As chair of the Arizona Costume Institute’s Holiday Luncheon, I got to select garments from the Phoenix Art Museum’s impressive fashion collection for display at this major fundraising event. And that meant a tour of the museum’s highly guarded, nearly sacrosanct Vault by the museum’s esteemed curator of fashion design, Dennita Sewell. Her knowledge of fashion history and the 7,000 garments stored in the Vault is unmatched and respected around the world.

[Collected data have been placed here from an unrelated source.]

Calculated properties

Task: estimate the DFT (r2SCAN) result for a dilute Ta solute in Rh4Si5 (space group P21/m) (remark: it replaces Rh).
Answer: heat of solution at saturation 1.33 eV and change of volume 5.5 Å³ per solute atom

Q: What does DFT (r2SCAN) give for a dilute Sn dopant in iridium(IV) oxide (IrO2) (space group P42/mnm) (remark: it replaces Ir)?
A: The heat of solution at saturation is 0.65 eV and the change of volume is 4.4 Å³ per solute atom.

Task: estimate the DFT (r2SCAN) result for a dilute Ta dopant in Ti4GeSi7 (space group I212121) (remark: it replaces Ti).
Answer: heat of solution at saturation -0.12 eV and change of volume 0.9 Å³ per solute atom

Q: What does DFT (r2SCAN) give for a dilute Al solute in Y5Ru2 (space group C2/c) (remark: it replaces Y)?
A: The heat of solution at saturation is 0.81 eV and the change of volume is -17.8 Å³ per solute atom.

Task: estimate the DFT (r2SCAN) result for a dilute In dopant in D022 titanium trialuminide (remark: it replaces Al).
Answer: heat of solution at saturation 0.46 eV and change of volume 6.7 Å³ per solute atom

Q: What does DFT (r2SCAN) give for a dilute Ru dopant in SrCu4Sn2 (space group I4/mcm) (remark: it replaces Cu)?
A: The heat of solution at saturation is 0.50 eV and the change of volume is 3.0 Å³ per solute atom.

Task: estimate the DFT (r2SCAN) result for a dilute vanadium atom occupying a Nb lattice site in cubic columbium carbide.
Answer: heat of solution at saturation 0.47 eV, change of volume -2.9 Å³ per solute atom and solute moment 1.0 μB

Task: estimate the DFT (r2SCAN) result for a dilute Si dopant in B2 rhodium aluminide (remark: it replaces Al).
Answer: heat of solution at saturation 0.48 eV and change of volume -1.2 Å³ per solute atom

Q: What does DFT (r2SCAN) give for a dilute Co dopant in epsilon-tantalum(III) nitride (space group P-62m) (remark: it replaces Ta)?
A: The heat of solution at saturation is 1.63 eV, the change of volume is -2.8 Å³ per solute atom and the solute moment is 2.0 μB.

Q: What does DFT (r2SCAN) give for a dilute Te dopant in Pd3B (space group Pnma) (remark: it replaces Pd)?
A: The heat of solution at saturation is 1.76 eV and the change of volume is 9.5 Å³ per solute atom.

Q: What does DFT (r2SCAN) give for a dilute Ta dopant in CrB-type YGe (space group Cmcm) (remark: it replaces Y)?
A: The heat of solution at saturation is 1.33 eV and the change of volume is -15.9 Å³ per solute atom.

Task: estimate the DFT (r2SCAN) result for a dilute Al solute in W2N (space group P63/mmc) (remark: it replaces W).
Answer: heat of solution at saturation 2.15 eV and change of volume -1.8 Å³ per solute atom

Task: estimate the DFT (r2SCAN) result for a dilute Ni dopant in beta-brass (CuZn) (remark: it replaces Cu).
Answer: heat of solution at saturation 0.07 eV and change of volume -1.7 Å³ per solute atom

Q: What does DFT (r2SCAN) give for a dilute Si dopant in Ba2Mn3Sb2O2 (space group I4/mmm) (remark: it replaces Sb)?
A: The heat of solution at saturation is 3.15 eV and the change of volume is -14.0 Å³ per solute atom.

Task: estimate the DFT (r2SCAN) result for a dilute V dopant in ZrSi2-type hafnium digermanide (remark: it replaces Hf).
Answer: heat of solution at saturation 1.18 eV, change of volume -5.0 Å³ per solute atom and solute moment 1.7 μB

Q: What does DFT (r2SCAN) give for a dilute Hf solute in MnCoGe (space group Pnma) (remark: it replaces Mn)?
A: The heat of solution at saturation is 0.50 eV, the change of volume is 8.4 Å³ per solute atom and the solute moment is -0.1 μB.

Task: estimate the DFT (r2SCAN) result for a dilute Mn solute in CaPd2P2 (space group I4/mmm) (remark: it replaces Pd).
Answer: heat of solution at saturation 0.29 eV, change of volume 0.3 Å³ per solute atom and solute moment 3.5 μB

Task: estimate the DFT (r2SCAN) result for a dilute Te solute in ScTi2N3 (space group Immm) (remark: it replaces Ti).
Answer: heat of solution at saturation 6.51 eV and change of volume 10.0 Å³ per solute atom

Task: estimate the DFT (r2SCAN) result for a dilute Nb dopant in epsilon-Cu3Sn (space group Pmmn) (remark: it replaces Cu).
Answer: heat of solution at saturation 1.25 eV and change of volume 9.1 Å³ per solute atom

Task: estimate the DFT (r2SCAN) result for a dilute Zr solute in L12 Ni3Pt (space group Pm-3m) (remark: it replaces Ni).
Answer: heat of solution at saturation 1.91 eV, change of volume 10.1 Å³ per solute atom and solute moment -0.1 μB

Task: estimate the DFT (r2SCAN) result for a dilute Ga dopant in BaMg2Ge2 (space group I4/mmm) (remark: it replaces Ge).
Answer: heat of solution at saturation 0.11 eV and change of volume 2.0 Å³ per solute atom

Task: estimate the DFT (r2SCAN) result for a dilute Ti dopant in Co2AlSi2 (space group P-3m1) (remark: it replaces Al).
Answer: heat of solution at saturation 1.15 eV and change of volume 3.1 Å³ per solute atom

Q: What does DFT (r2SCAN) give for a dilute C_N center in rock-salt niobium(III) nitride?
A: The heat of solution at saturation is -0.32 eV and the change of volume is 1.3 Å³ per solute atom.

Q: What does DFT (r2SCAN) give for a dilute B_Ge center in scandium monogermanide (ScGe) (space group Cmcm)?
A: The heat of solution at saturation is 1.44 eV and the change of volume is -11.5 Å³ per solute atom.

Task: estimate the r2SCAN+rVV10 result for a dilute Si dopant in 1T-titanium(IV) selenide (remark: it replaces Ti).
Answer: heat of solution at saturation 0.78 eV and change of volume 0.8 Å³ per solute atom

Task: estimate the DFT (r2SCAN) result for a dilute Si dopant in AlTi7N8 (space group Fm-3m) (remark: it replaces Al).
Answer: heat of solution at saturation 1.62 eV and change of volume -1.2 Å³ per solute atom

Q: What does DFT (r2SCAN) give for a dilute Fe dopant in orthorhombic platinum monosilicide (remark: it replaces Pt)?
A: The heat of solution at saturation is -0.16 eV, the change of volume is -6.9 Å³ per solute atom and the solute moment is 0.8 μB.

Task: estimate the DFT (r2SCAN) result for a dilute Si dopant in α-IrSn4 (remark: it replaces Sn).
Answer: heat of solution at saturation 0.89 eV and change of volume -7.6 Å³ per solute atom

Q: What does DFT (r2SCAN) give for a dilute Fe dopant in C49-titanium disilicide (remark: it replaces Si)?
A: The heat of solution at saturation is 1.20 eV, the change of volume is 1.2 Å³ per solute atom and the solute moment is 2.7 μB.

Q: What does DFT (r2SCAN) give for a dilute Cu dopant in Ru4Al3B2 (space group P4/mmm) (remark: it replaces Al)?
A: The heat of solution at saturation is 0.31 eV and the change of volume is -1.0 Å³ per solute atom.

Task: estimate the r2SCAN+rVV10 result for a dilute Ir solute in Cu2GeTe3 (space group Imm2) (remark: it replaces Ge).
Answer: heat of solution at saturation 1.96 eV and change of volume -10.2 Å³ per solute atom

Q: What does DFT (r2SCAN) give for a dilute In dopant in eta-Ta2N3 (space group Pnma) (remark: it replaces Ta; Another defect let the crystal relax to a form that is 3 meV per atom lower, so the crystal may be unstable, though in a metal so small a gain may come from the sampling of k-points)?
A: The heat of solution at saturation is 3.15 eV and the change of volume is 4.5 Å³ per solute atom.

But what awaited me on my visit eclipsed even those high expectations and defines what fashion has come to mean to me.

Here’s the story.

I was fascinated by the world of 18th Century fashion. We were pulling down a box housing an 18th Century court gown, when I saw photos of men’s cutaway coats on a nearby storage box. In that box were two men’s coats. Through the layer of tissue I saw a man’s 18th Century cutaway high-collared jacket with a creamy, satin lining designed with an extra layer of fabric for warmth – a winter court jacket worn for special occasions and crafted to last many years. Tiny glass beads lined both sides of the cutaway.  Robin’s egg blue fabric settled between tiny puffs of cut velvet. There was an extraordinary pattern of embroidery in a creamy satin thread. I could see the slender elegant gentleman holding his partner as they danced at a court ball. Such is the power of fashion to create from whole cloth a life story.